The Silver Sword

The Silver Sword Themes

Evilness of the German Nazi Regime

The German Nazis committed many atrocities in Poland, and three different heinous actions are perpetrated on the Balicki family alone; Joseph Balicki is arrested and thrown into a camp for doing nothing more than turning a portrait of Adolf Hitler to the wall. Despite the fact that three children would be left parentless, the Germans took Margrit Balicki to work in a slave camp, subsequently setting fire to the family home believing the children to be inside. They were actually well known for setting fire to homes with families still living in them. The fact that so many orphaned children were living on the streets in Warsaw is also a testament to the barbaric way in which the Nazis cared nothing for the people in the cities they have invaded. After the family is reunited, it is apparent that Margrit has had a very hard time at the labor camp, as her hair has turned white; Edek, too, has suffered enormously.
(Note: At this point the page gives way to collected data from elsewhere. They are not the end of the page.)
When magnesium metastannate (MgSnO₃) [R3m] is calculated with MACE-MPA-0 (machine-learned potential), the volume is 14 Å^3/atom.
When HfTi₇N₈ [P2/m] ((100)-plane biaxial strain: -0.5%) is calculated with PET-OMAD-S (machine-learned potential), the energy relative to the unstrained structure is 0.840 meV/atom and the mean in-plane normal stress in the tension-positive convention is -2.781 GPa.
When ZrTaVSi₆ [P2] is calculated with r²SCAN, the cell length a is 4.750 angstrom, the lattice parameter b is 6.579 angstrom, the c lattice constant is 4.796 angstrom, the crystal density is 6.247 g/cm^3, the avg. NN distance rNN is 2.541 angstrom and the angle between the a and c axes of the conventional cell is 119.3 °.
We ran rVV10 on MoNbS₄ [P-6m2] and found that its elastic stiffness constant C33 is 60.21 GPa, its elastic stiffness constant C44 is 9.03 GPa and its Hill-averaged Poisson ratio is 0.282.
When FeCoB₂ [Pmc2₁] is calculated with PBEsol, the electronic density of states near the Fermi level (within about 0.2 eV) is 0.582 states/eV per atom, the spin polarization near the Fermi level is -63.24 % and the largest single-site spin moment (m_max) is 1.009 μ_B.
We ran PET-OMAD-S+D3(BJ) (machine-learned potential) on Al₄P₃As [Amm2] and found that its bulk modulus is 83 GPa.
We ran PET-MAD-S 1.6 (machine-learned potential) on GaAlBN₃ [P3m1] and found that its volume is 9 Å^3/atom.
We ran PET-MAD-S 1.6 (machine-learned potential) on Pb₂MgS₃ [P-3m1] (remark: without LO-TO splitting) and found that its maximum zone-center phonon frequency (no LO-TO splitting) is 316 cm⁻¹.
When Fe₄GeSi₃ [R3] ((0001)-plane biaxial strain: +2%) is calculated with PBE, the net magnetic moment μ is 0.5 μB per atom.
When sodium lutetium sulfide (NaLuS₂) [R-3m] is calculated with HSE06@PBE, the theoretical E_gap is 3.4 eV.
When Ru₃Ni [Immm] (with the lattice vectors of Ru₃Al) is calculated with TPSS, the electronic density of states near the Fermi level (within about 0.2 eV) is 1.210 states/eV per atom and the mean magnitude of the group velocity on the Fermi surface is 3.108 10⁵ m/s.
We ran PBE+D3(BJ) on Sb2Se2Te [R-3m] (+1% biaxial strain in the (0001) plane) and found that its minimum optical phonon frequency ω_min at the Γ point (imaginary modes negative) is 58.06 cm⁻¹.
When PrCoInSn3 [Cmmm] is calculated with PBE, the ΔEf is -0.3 eV per atom.
When La2CoCuSb4 [P-4m2] (-0.75% biaxial strain in the (001) plane) is calculated with MACE-MPA-0 (machine-learned potential), the volume is 25 Å^3/atom.
We ran LDA (VWN) on ZrS2 [Fm-3m] and found that its mean magnitude of the group velocity on the Fermi surface is 3.439 10⁵ m/s.
When GeSi₆C₇ [R3m] is calculated with PBE, the harmonic mean of the directional hole effective masses is 0.651 m_e.
We ran MACE-MPA-0 (machine-learned potential) on Pb₂NbTiO₆ [P4mm] and found that its bulk modulus is 58 GPa.
We ran PBE+D3(BJ) on In₂SSe₂ [P3m1] and found that its minimum optical phonon frequency ω_min at the Γ point (imaginary modes negative) is -69.35 cm⁻¹.
When SnGe [Pmma] (+0.75% shear, axes [100] and [010]) is calculated with GFN1-xTB (tight binding), the minimum optical phonon frequency ω_min at the Γ point (imaginary modes negative) is 23.42 cm⁻¹.
When an ultrathin sheet of AlIn₄GaTe₃Se₃ (in-plane strain: -1.5%, biaxial) is calculated with HSE06@PBE (remark: doubtful), the ionization energy is 5.9 eV.
When indium monosulfide (InS) [P6₃/mmc] (optimized from the NiAs prototype) is calculated with r2SCAN+rVV10 (remark: doubtful: it includes the strain energy of another functional's geometry), the energy per atom referenced to the P63/mmc structure is 187.5 meV/atom.
We ran PBEsol on alpha-silicon nitride ((0001)-plane biaxial strain: +0.5%) (remark: doubtful) and found that its harmonic mean of the directional hole effective masses is 1.338 m_e.
We ran vdW-DF-C09 on Ta₂AsP [Imm2] (-3% (001) biaxial strain, out-of-plane dimension fixed) and found that its electronic density of states near the Fermi level (within about 0.2 eV) is 0.128 states/eV per atom, its energy relative to the unstrained structure is 49.98 meV/atom and its mean in-plane normal stress in the tension-positive convention is -17.36 GPa.
When In₄GaAs₂Sb₃ [Cm] is calculated with PET-OMat-S+D3(BJ) (machine-learned potential) (remark: without LO-TO splitting), the maximum zone-center phonon frequency (no LO-TO splitting) is 233 cm⁻¹.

Hope is a theme throughout the novel and it is the underlying factor that keeps the children alive in the most difficult of circumstances. They hope they will be reunited with their parents; Ruth and Bronia hope to find their brother; and the journey to Switzerland is made in hope of a better life, and of being with their parents again. Even their new life is inspired by hope for a better day.


Family is a constant theme in the novel, and even the people affected by meeting the children are reminded of their own family. Everything that happens in the novel is driven by family. Joseph escapes from his imprisonment to go and find his wife and children. Ruth is wise beyond her years, acts as a mother to her siblings, and is determined to keep them together. When they meet Kurt Wolff and his wife, the couple wants to adopt the children even though they know they are intent on finding their real parents, the Wolffs identify with Edek and Jan because they had sons themselves.

The Goodness of People

Despite the fact that the German Nazis are clearly depicted as evil in the text, Serraillier ultimately seems to believe in the essential goodness of people. Along both Joseph’s and the children’s journey are many people who step in to help. The old man and his wife, Frau Wolff and his wife, Ivan the sentry, and Joe Wolski all selflessly give up their time and resources to help the Balickis; they occasionally even put their own lives in danger. The fact that people are willing to help even at a cost to themselves restores faith in humanity after the war decimated it.

Morality during Wartime

The book gently raises a few interesting questions about whether or not it is morally acceptable to steal or flout other laws in order to survive. Edek is a smuggler and Jan is a consummate thief, and authorities apprehend both of them and make them pay for their actions. Jan firmly states that he will always steal in order to feed his family and that the commandment “thou shall not steal” simply does not work. Given what we know of the Balicki children’s struggles, it is hard not to agree with Jan. It can be argued that Serraillier also agrees, and that he believes human life is more important than arbitrary adherence to rules.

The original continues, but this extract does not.